Saturday, November 24, 2007

Nothing

I think one of the pleasures of growing older is that you come to understand the words of your childhood. The very first Broadway musical I ever saw, way back in middle school, was A Chorus Line. But with its themes of heartbreak, abuse, powerlessness and insecurity, it was heady stuff for someone who had just turned 12. What I would mostly carry with me into adulthood was the music, especially the fantastic bars from the show closer "One". Three years ago my father's name and reputation were destroyed by a man named Mr. Samuels who then saw an opportunity to connive with the board of directors to steal the business that my father had worked nearly forty years to build up. Yesterday I learned that Mr. Samuels had suffered a huge breakdown and was mentally incapacitated.
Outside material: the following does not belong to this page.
compound; space group; theory; total IR intensity [km/mol]
hexagonal K3Al2H9; P63/mmc, no. 194; ML-r²SCAN; 18099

And yet, I felt exactly what the Diana character from A Chorus Line felt when she sang about her high school teacher. It's a number that has you laughing at the beginning as she describes the folly of a Puerto Rican girl trying to imitate a bobsled, a table, and ice cream cone. You can't help wincing as she describes the humiliation endured under her teacher Mr. Carp who insisted she would never be an actress. At the end of the song, Mr. Carp dies. And Diana cries. Because, as she whispers in a mournful, pitiful tone--she felt nothing. I thought being HIV+ had taught me to show sympathy for the weak and vulnerable. I thought I had learned that life is too short to be feeling nothing. When given a choice between pain and nothing, do you always have to choose pain?